**Exercise**
Determine the number of lines below that contain "harmonic". Write nothing but that number.

Data records:
======
Simulation summary

Li₃Ni₂Cr₃S₈ in P3̄m1 / r²SCAN+rVV10 / density 3.81 g/cm³ / energy above competing phases 40 meV/atom / cohesive energy 4.22 eV/atom
Ni₂Fe₃F₁₀ in C2/m / r²SCAN+U / density 4.35 g/cm³ / energy above competing phases 27 meV/atom
SrLu2ZrO6 in R3 / r2SCAN meta-GGA / net magnetic moment 0.00 μB per atom
NaCaScO3 in C2/m / HSE06 hybrid DFT / calculated band gap 5.54 eV
cubic Laves phase PuMn₂ / DFT (PBE) / calculated band gap 0.00 eV
NiO in Fm-3m / PBE+U / formation energy -1.18 eV per atom [expt.: formation enthalpy = -240.6 kJ/mol (298 K, composition NiO1.005)]
Li₅Y₃Al₂Si₄ in Immm / DFT (PBE) / density 3.02 g/cm³ / cohesive energy 3.68 eV/atom / states at Fermi level 0.46 per eV per atom
güggenite (Cu₂MgO₃) / DFT (PBE) / volume 10.5 Å³ per atom [expt.: volume = 9.94 Å³/atom (diffraction)]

{"compound": "V3CN", "space_group": "Fddd", "method": "r²SCAN", "average volume per atom [Å^3/atom]": 10.0}
{"compound": "GeF2", "space_group": "#19", "method": "r2SCAN+D4", "average volume per atom [Å^3/atom]": 15.6, "experiment": "volume 16.73 Å³/atom (diffraction)"}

| crystal | case | functional | remark | stable charge with the Fermi level at the VBM of orthorhombic Hf0.5Zr0.5O2 [e] | stable charge with the Fermi level at the CBM of orthorhombic Hf0.5Zr0.5O2 [e] |
|---|---|---|---|---|---|
| single oxygen vacancy near the interface between (100)-oriented orthorhombic Hf0.5Zr0.5O2 and the amorphous SiO2 beneath it | 0.7 Å from interface 1 on the o-Hf0.5Zr0.5O2 side, site with 1 Hf and 1 Zr neighbours | TASK | one site in one model; shallow levels aren't counted | 2 | 0.00 |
First-principles data

compound  symmetry  theory  remark  result
Li4SrBr6  Cmcm  r2SCAN shifted to the HSE06 gap  -  onset of direct absorption at 1 per μm 5.97 eV; calculated onset above band gap 0.31 eV; onset of direct absorption at 10 per μm 6.48 eV; direct absorption at 589 nm 0.00 per μm; efficiency of an ideal solar cell 0.5 μm thick by direct absorption 0.0 %
KCo2RhCl8  R-3  r2SCAN+U+rVV10  -  energy above hull 79 meV/atom; density 3.22 g/cm³
ScCuGa  P-6m2  DFT (r2SCAN)  -  electrons per atom (filled shells, Ga 4p) 2.8; band centre from the Fermi level (filled shells, Ga 4p) -2.56 eV
Rb3W2Cl9  P63/mmc  r2SCAN+U+rVV10  -  distance to the next valence band of its spin 0.00 eV
LiAu3Sn4  P63mc  DFT (r2SCAN)  -  elastic constant (C11) 100 GPa; elastic constant (C12) 57.6 GPa; elastic constant (C13) 53.7 GPa; elastic constant (C33) 122 GPa; elastic constant (C44) 21.2 GPa
Mg5Ag2In2  Cmce  DFT (r2SCAN)  -  states at the Fermi level per eV per atom of its element (Ag 4d) 0.026; states at the Fermi level per eV per atom of its element (In 5s) 0.085; states at the Fermi level per eV per atom of its element (In 5p) 0.66
ZrPd4Pt3  Immm  DFT (r2SCAN)  -  interband ε2 (3 eV) 16; interband ε2 (5 eV) 7.7
Y3Mg3IrCu2  P-62m  DFT (r2SCAN)  -  mean Bader charge (Y) 1.53 e; mean Bader charge (Mg) 1.36 e; mean Bader charge (Ir) -3.96 e; mean Bader charge (Cu) -2.36 e
C16H10AgClN2O4  Pc  r2SCAN+rVV10  -  formation energy 0.00 eV/atom
La6SnSb  P4/mmm  DFT (r2SCAN)  -  calculated band gap with spin-orbit coupling 0.00 eV
ErOBr  P4/nmm  hybrid DFT (HSE06)  4f levels left out  calculated band gap 5.58 eV
BaY2Mo4O16  C2/c  DFT (r2SCAN)  -  formation energy -2.74 eV/atom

Calculated properties

Task: estimate the r2SCAN+rVV10 result for an O atom (in C5HF6O2; bonded to C, and to Si of the surface) of reacted hexafluoroacetylacetone (enol) (split into C5HF6O2 (on Si) and H (on O)) on surface of dried amorphous SiO2, with exposed Si atoms under strain and 1.4 free OH per square nanometre (coverage 0.69 per nm²) (remark: one small patch, and a learned potential made the glass; the surface is metastable, as it has a lower form; other products may be lower).
Answer: bond length O-C 1.33 Å, bond length O-Si (to the surface) 1.65 Å and height above the adsorbate-free surface's top heavy atom 0.0 Å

Calculated properties

Calculations on a Hg atom occupying an Ag lattice site in chalcopyrite AgGaSe2 (space group I-42d, #122) (1/10 substitution) with mBEEF (remark: doubtful: it includes the strain energy of another functional's geometry) yield a substitution energy of 1.07 eV.
With PBEsol, we obtain for the (100) surface of Sr2RuCuO6 (space group I4/m) (10.5 Å film) a vacuum work function of 5.10 eV.
With PET-OMat-S (machine-learned potential), we obtain for a Zn atom occupying an Al lattice site in Hf3RhCu2Al3 (space group P31m, #157) (1/9 substitution) a substitution energy of 0.70 eV.
Calculations on TiSi (space group Cmcm) with PBEsol yield a density of states N(E) averaged over approximately E_F ± 0.2 eV of 0.376 states/eV per atom and a mean magnitude of the group velocity on the Fermi surface of 3.369 10⁵ m/s.
Calculations on Cu4Al3 (space group R3) with PET-MAD-S 1.6 (machine-learned potential) yield a ΔE_f of -0.13 eV atom⁻¹.
Calculations on Cs2Ge3Te5 (space group C2/m, #12) with r²SCAN yield a cell volume per atom of 39.0 Å³ per atom.
With PET-OMat-S (machine-learned potential), we obtain for a neutral Zr vacancy in Zr2TiNi9 (space group P4/mmm) (48-atom cell, from the pure elements) an E_form of 3.04 eV.
Calculations on a Te atom occupying a Si lattice site in Cu2HgSiS4 (space group Pmn2_1, #31) (1/4 substitution) with HSE06 yield a calculated largest gap near E_F of 1.518 eV and a calculated energy of the lowest unoccupied state relative to the highest occupied state of 1.518 eV.
Calculations on Cs2AgAuCl2F4 (space group Fmmm, #69) with SevenNet-l3i5+D3(BJ) (machine-learned potential) yield a frequency of the highest optical mode at Γ in the computed cell of 420.3 cm⁻¹.
With MACE-MPA-0 (machine-learned potential), we obtain for Ir3RuO8 (space group R-3, #148) an incompressibility of 264 GPa.
Calculations on Ga5Al3N6P2 (space group Cm, #8) with HSE12s yield a density of states N(E) averaged over approximately E_F ± 0.4 eV of 0.006 states/eV per atom.
With HSE06, we obtain for a neutral Zr monovacancy (4-fold site) in Zr3PbO8 (space group I-42m, #121) (pure-element reservoirs, 24-atom supercell) an E_form of 16.84 eV.
Calculations on the (110) surface of rutile MoO2 (space group P42/mnm) (13.1 Å film) with PBEsol (remark: doubtful) yield a vacuum work function of 4.21 eV. Measurements on MoO2 (P21/c) find a work function of 5.9 eV (photoemission spectroscopy).
With PBEsol, we obtain for IrPdGe2 (space group Pmn2_1, #31) an incompressibility of 176 GPa.
Calculations on MoWO6 (space group P1, #1) with HSE06 (remark: doubtful: it includes the strain energy of another functional's geometry) yield an alloy formation enthalpy from the Cc parent compounds MoO3 and WO3 of 0.287 meV/atom.
With r2SCAN+SOC, we obtain for Ti3Sb (101) (space group I4/mcm, #140) (4.6 Å thick film) (remark: doubtful: it includes the strain energy of another functional's geometry) an E_surf of 1.44 J/m2.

formula  symmetry  functional  remark  bulk modulus [GPa]
Mn2Ti2CSi2  No. 139  HSE06 hybrid DFT  doubtful  126
Zr3Ru3GeSi2  No. 189  DFT (PBEsol)  -  204
B1 NpS  -  PET-OMat-S (machine-learned potential)  -  84
Mn5C3  I4/mcm  DFT (PBEsol)  -  378
MnFeRhGe  No. 216  PET-OMat-S (machine-learned potential)  -  178
La2Ru3CoPb4  No. 115  DFT (PBEsol)  -  95
VGe2  No. 139  r2SCAN meta-GGA  -  146
Hg3ZnSTeSe2  No. 38  Stillinger-Weber (force field)  -  58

MgO, substitutional Nb impurity at the Mg site, global-minimum configuration found for each charge state
functional: r²SCAN
remark: not checked against measurements
transition level above valence band (+3/+2): 2.00 eV
pressure coefficient of the transition level's height above the valence band (+3/+2): -23 meV/GPa
pressure coefficient of the transition level's depth below the conduction band (+3/+2): 84 meV/GPa

an adatom of Sn on free-standing monolayer SnO
functional: HSE
remark: the defect holds the carrier little better than the perfect sheet does; such values missed their lab check
transition level above valence band (+2/+1): 0.20 eV
transition level below conduction band (+2/+1): 3.79 eV
transition level relative to the vacuum level (+2/+1): -5.90 eV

Computed values

triclinic Cd4Si3GeN8 (space group P1, #1)
functional: PBEsol
hole eff. mass (directional harmonic avg.): 1.053 m₀

orthorhombic BiGaAg3Ni3 (space group Pmm2, #25)
functional: PBE
density of states within about 0.2 eV of the Fermi energy: 0.577 states/eV per atom

rock-salt SnTe (space group Fm-3m), +0.75% biaxial strain in the (0001) plane
functional: PBEsol
cell volume per atom: 31 Å^3/atom
experiment: unstrained SnTe (Fm-3m): volume = 31.55 Å³/atom (diffraction)

rhombohedral In2Sc2Te3 (space group R-3m, #166)
functional: PBE+D3(BJ)
calculated energy gap: 0.0 eV

monoclinic Mo2NbTaS8 (space group Pm, #6), -3.6% uniaxial strain along [010], other dimensions held
functional: r2SCAN+D3(BJ)
density of states within about 0.4 eV of the Fermi energy: 0.465 states/eV per atom
strain energy: 18.09 meV per atom
applied uniaxial stress (σ > 0 for tension): -8.951 GPa

cubic beryllium carbide (space group Fm-3m, #225), +1.6% biaxial strain in the (110) plane
functional: r²SCAN
calculated smallest direct gap: 4.192 eV

GeSb2Se2Te2, two-dimensional (2D) nanosheet, +2.25% uniaxial strain along a shortest lattice vector, other dimensions held
functional: WC
remark: doubtful: the k-points may have missed a band edge, or a crossing of bands
conduction band minimum below the vacuum level: 5.4 eV

CuPt-ordered Ga2PAs (space group R3m, #160)
functional: r2SCAN+D3(BJ)
remark: without LO-TO splitting
maximum zone-center phonon frequency (no LO-TO splitting): 363 cm-1

cubic aluminum (space group Fm-3m, #225), at 4 GPa
functional: PBE
calculated energy gap: 0.0 eV
experiment: Al (Fm-3m) at ambient pressure: band gap = 0 eV (a metal, no gap)

orthorhombic TaZrHf2O8 (space group Pmm2, #25)
functional: PBEsol
mass per unit volume: 9.720 g/cm3
mean nearest-neighbour distance: 2.069 Å
unit-cell edge length a: 3.564 Å
lattice constant b: 3.567 Å
c: 10.18 Å
average distance from the Ta site to its 4 nearest neighbors: 2.048 Å

tetragonal AuY2O4 (space group I4/mmm, #139)
functional: SevenNet-l3i5 (machine-learned potential)
E_f: -2.4 eV atom⁻¹

InSbSe3 (space group R3m), at 8 GPa
functional: r²SCAN
cell volume per atom: 23 Å^3/atom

First-principles data

When the complex formed by a Mg-on-Zn substitution and a Zn antisite on the Ga site (Mg_Zn–Zn_Ga) in InGaZnO4 (P2/m, #10) (Ga and Zn ordered in rows, charge 0, spin 1/2, about C1 symmetry, nucleus: O with 1 Ga at 1.89 Å, 2 Zn at 1.99 Å and 1 Mg at 2.10 Å, 2.81 Å from the atom with the most spin) is calculated with HSE06, the isotropic ¹⁷O hyperfine constant A_iso is -4.17 MHz, the anisotropic ¹⁷O hyperfine coupling constant b (A∥ = a + 2b) is -5.37 MHz, the ¹⁷O quadrupolar coupling constant C_Q is 4.11 MHz, the quadrupolar asymmetry parameter η_Q is 0.58, the Voronoi spin population of the atom is 0.028 electrons and the integrated s spin density inside the atomic PAW sphere is 0.001 electrons.
When one Re atom on free-standing graphene with a single C vacancy is calculated with rev-vdW-DF2 on r²SCAN+rVV10 geometries (remark: not checked against measurements; assumes that the spin changes freely; leaving the opening costs more), the permeation barrier across the sheet, referenced to the landing site is 3.82 eV.
We ran r²SCAN + one-dimensional multiphonon theory with HSE06 coupling on a P-on-Si substitution (P_Si) in α-quartz SiO2 (net spin moment: 0 μB for charge +1, 1 μB for charge 0) (remark: one charge is never the lowest (negative U); from an extrapolated curve; other routes probably dominate; such values missed their lab check badly, and real capture can be far faster) and found that its electron capture cross-section σ_n at 300 K via direct multiphonon emission, defect charge q = +1 before capture is 7.6e-20 cm².
We ran DD-r²SCAN on interstitial Y in diamond cubic Si (Fd-3m) (in its lowest form at each charge) (remark: the spin is unsure) and found that its lowest principal elastic dipole moment at charge +1 and E_F = E_v (positive sign: defect expands the lattice) is 13.7 eV, its middle of the three eigenvalues of the elastic dipole P, charge state q = +1, Fermi level pinned at the VBM, P > 0 for expansion is 13.7 eV and its elastic dipole tensor, max. principal value (q = +1, E_F at VBM, > 0 for expansion) is 16.4 eV.
We ran r²SCAN+rVV10 on a free-standing (011) film of 8 cation layers cut from polar orthorhombic (Pca21) HfO2 (polar axis c, with 1 NH3 taken up on each face per 37 Å² cell) (remark: not checked against measurements; it may have no barrier to the lower form; only metastable) and found that its relative change in interlayer spacing from the bulk value for cation layers 7 and 8 (layer 1 at the positive face of the polarisation) is -11.1 %.
We ran harmonic transition-state theory on RPBE//rev-vdW-DF2 on the reaction Rh(cyclo[C(CH2)CHCHCHCH])(chd)* → Rh(chd)* + cyclo[C(CH2)CHCHCHCH]* on Rh(211) (chd: 1,3-cyclohexadiene) (remark: a bond is so stretched that an adsorbate may be little more than its pieces; no saddle, as the path falls straight to the products) and found that its log10 of the forward rate constant in s⁻¹ at 200 °C is 13.0, its log10 of the forward rate constant in s⁻¹ at 300 °C is 13.1 and its log10 of the forward rate constant in s⁻¹ at 400 °C is 13.1.
When ReBe2 (P63/mmc, #194) is calculated with r²SCAN+SOC (remark: not checked against measurements), the electron-phonon coupling constant λ is 0.467, the electron–phonon transport coupling parameter λ_tr for current along a is 0.466, the λ_tr along the c axis is 0.477 and the ω_log is 25.2 meV.
We ran RPBE//r²SCAN+rVV10 on the reaction MoOCl4 → MoOCl3* + Cl* (dissociative adsorption) on unpassivated Ru(0001) surface (1.01 nm² surface cell) (remark: not checked against measurements) and found that its E(product, best site found) − E(separated reactants) is -2.65 eV.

Calculated properties

Experimentally, unstrained BP (zinc blende, F-43m) has a highest zone-centre phonon of 794 cm⁻¹ (300 K, Raman scattering). According to PBEsol, cubic BP (uniaxial [110] strain of -1%) (remark: without LO-TO splitting) has a maximum zone-center phonon frequency (no LO-TO splitting) of 821 cm⁻¹.
At the PBEsol level, Ni₄TaHfSi₄ (Cmmm) (pressure: 15 GPa) (remark: without LO-TO splitting) shows a maximum zone-center phonon frequency (no LO-TO splitting) of 606 cm⁻¹.
At the rev-vdW-DF2 level, Ru₂SiP (P4/mmm) (remark: without LO-TO splitting) shows a maximum zone-center phonon frequency (no LO-TO splitting) of 451 cm⁻¹.
At the PBEsol level, YGaAl2N4 (Pmm2) (remark: without LO-TO splitting) shows a maximum zone-center phonon frequency (no LO-TO splitting) of 699 cm⁻¹.
At the PET-MAD-S 1.6 (machine-learned potential) level, InZnPtRh (Pmmm) (remark: without LO-TO splitting) shows a maximum zone-center phonon frequency (no LO-TO splitting) of 216 cm⁻¹.
According to PBEsol, CsF₂ (I4/mmm) (+1.8% shear, axes [110] and [001]) (remark: doubtful: the differences between the cells may be largely numerical noise or rounding; without LO-TO splitting) has a maximum zone-center phonon frequency (no LO-TO splitting) of 302 cm⁻¹.
At the optPBE-vdW level, Ga₂AgHf₃ (P4/mmm) (remark: without LO-TO splitting) shows a maximum zone-center phonon frequency (no LO-TO splitting) of 195 cm⁻¹.
At the PET-OMat-S (machine-learned potential) level, PbCo₂Sc (Fm3̄m) (remark: without LO-TO splitting) shows a maximum zone-center phonon frequency (no LO-TO splitting) of 237 cm⁻¹.
According to PBEsol, BiScO₄ (C2/c) (remark: without LO-TO splitting) has a maximum zone-center phonon frequency (no LO-TO splitting) of 628 cm⁻¹.
At the r²SCAN level, Al₂SrO₄ (Pnma) (pressure: 5 GPa) (remark: without LO-TO splitting) shows a maximum zone-center phonon frequency (no LO-TO splitting) of 792 cm⁻¹.
At the PBEsol level, Sn₃Ge₅ (Cm) ((001)-plane biaxial strain: +3%) (remark: without LO-TO splitting) shows a maximum zone-center phonon frequency (no LO-TO splitting) of 242 cm⁻¹.
According to r²SCAN, SnHf₂Te₃H₆ (Cm) (remark: without LO-TO splitting) has a maximum zone-center phonon frequency (no LO-TO splitting) of 1226 cm⁻¹.
According to r²SCAN, Ni₂Co₃Fe (P2/m) (remark: without LO-TO splitting) has a maximum zone-center phonon frequency (no LO-TO splitting) of 293 cm⁻¹.
At the MACE-MPA-0 (machine-learned potential) level, V₂ZrHfGe₂ (I4mm) (lattice fixed to that of HfZrNb₂Ge₂) (remark: without LO-TO splitting) shows a maximum zone-center phonon frequency (no LO-TO splitting) of 242 cm⁻¹.
According to HSE06, MgCaPH (R3̄m) ((112̄0)-plane biaxial strain: +1%) (remark: without LO-TO splitting) has a maximum zone-center phonon frequency (no LO-TO splitting) of 1159 cm⁻¹.
According to r²SCAN, SrMg2N2 (P-3m1) (-1% biaxial strain in the (0001) plane) (remark: without LO-TO splitting) has a maximum zone-center phonon frequency (no LO-TO splitting) of 516 cm⁻¹.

Calculated properties

With r2SCAN, we obtain for CaPb5 (P-3m1) a shear modulus of elasticity of 14 GPa and an E-modulus of 39 GPa.
With r2SCAN, we obtain for Cs2SmReN4 (P2_1/m) a shear modulus of elasticity of 21 GPa and an E-modulus of 55 GPa.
Computed values

Formula  Space group  Case  Functional  Remark  Result
B8 AlP (11-20)  -  8.9 Å thin film  r²SCAN+D4  doubtful: it includes the strain energy of another functional's geometry  surface energy 1.2 J m-2
In6Al7  R-3m  -  DFT-r2SCAN  -  V/N 21 Å3/atom
ZrTi6Sn4  R-3m  neutral Sn vacancy (10-fold site), 33-atom cell  DFT-PBEsol  -  N(E) within ~0.4 eV of E_F 1.093 states/eV per atom
Ge2HfTiO6 (11-20)  R3m  11.2 Å thin film  HISS  -  VBM depth below vacuum 5.0 eV
hexagonal BaFeO3  -  Ru_Fe center (site 2 of 2), 1 out of 6  DFT-r2SCAN  -  N(E) within ~0.4 eV of E_F 0.224 states/eV per atom; electron spin polarization in an energy window around E_F -86.73 %; total spin moment m_s of the cell 20 μB; largest local magnetic moment (spin contribution) 3.836 μB
IrNi  R-3m  Cu_Ni center, 1 out of 16  mBEEF  -  N(E) within ~0.4 eV of E_F 1.175 states/eV per atom
ZrCuGaSe3 (010)  Cmcm  13.4 Å thin film  DFT-HSE06  -  VBM depth below vacuum 5.0 eV
Zr2Ta3Si4  P21/c  (010) surface, 13.6 Å film  r²SCAN+SOC  -  WF 3.6 eV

low-density amorphous structure of InGaZnO4 at 5.53 grams per cubic centimetre, O atom (bonded to 1 In, 2 Ga and 1 Zn; 3.70 Å from the defect) at interstitial H (charge +1; as a hydroxyl; nearest metals In at 2.6 Å, In at 2.6 Å, In at 2.7 Å, Ga at 2.8 Å and Ga at 2.8 Å) by DFT-r2SCAN (remark: not checked against measurements; a learned potential made the glass; includes a lasting rearrangement of the glass; without the cell's charged background, about 0.2 eV higher per unit of positive charge; with the core hole its sign may differ) => initial-state O 1s core-level binding energy shift relative to the O average in the defect-free film 1.17 eV, initial-state ΔBE(O 1s) vs. the same atom without the defect 0.02 eV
First-principles data

* zircon-type LuVO4 (space group I41/amd): r2SCAN theoretical bandgap energy 3.32 eV [lab value: band gap 3.79 eV (normal-incidence reflectance maximum)]
* Sn₃PbSi (tin lead silicide) (space group #160), on the lattice of Sn3GeSi: PBEsol DOS within ~0.2 eV of EF 0.125 states/eV per atom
======
**Task answer**
2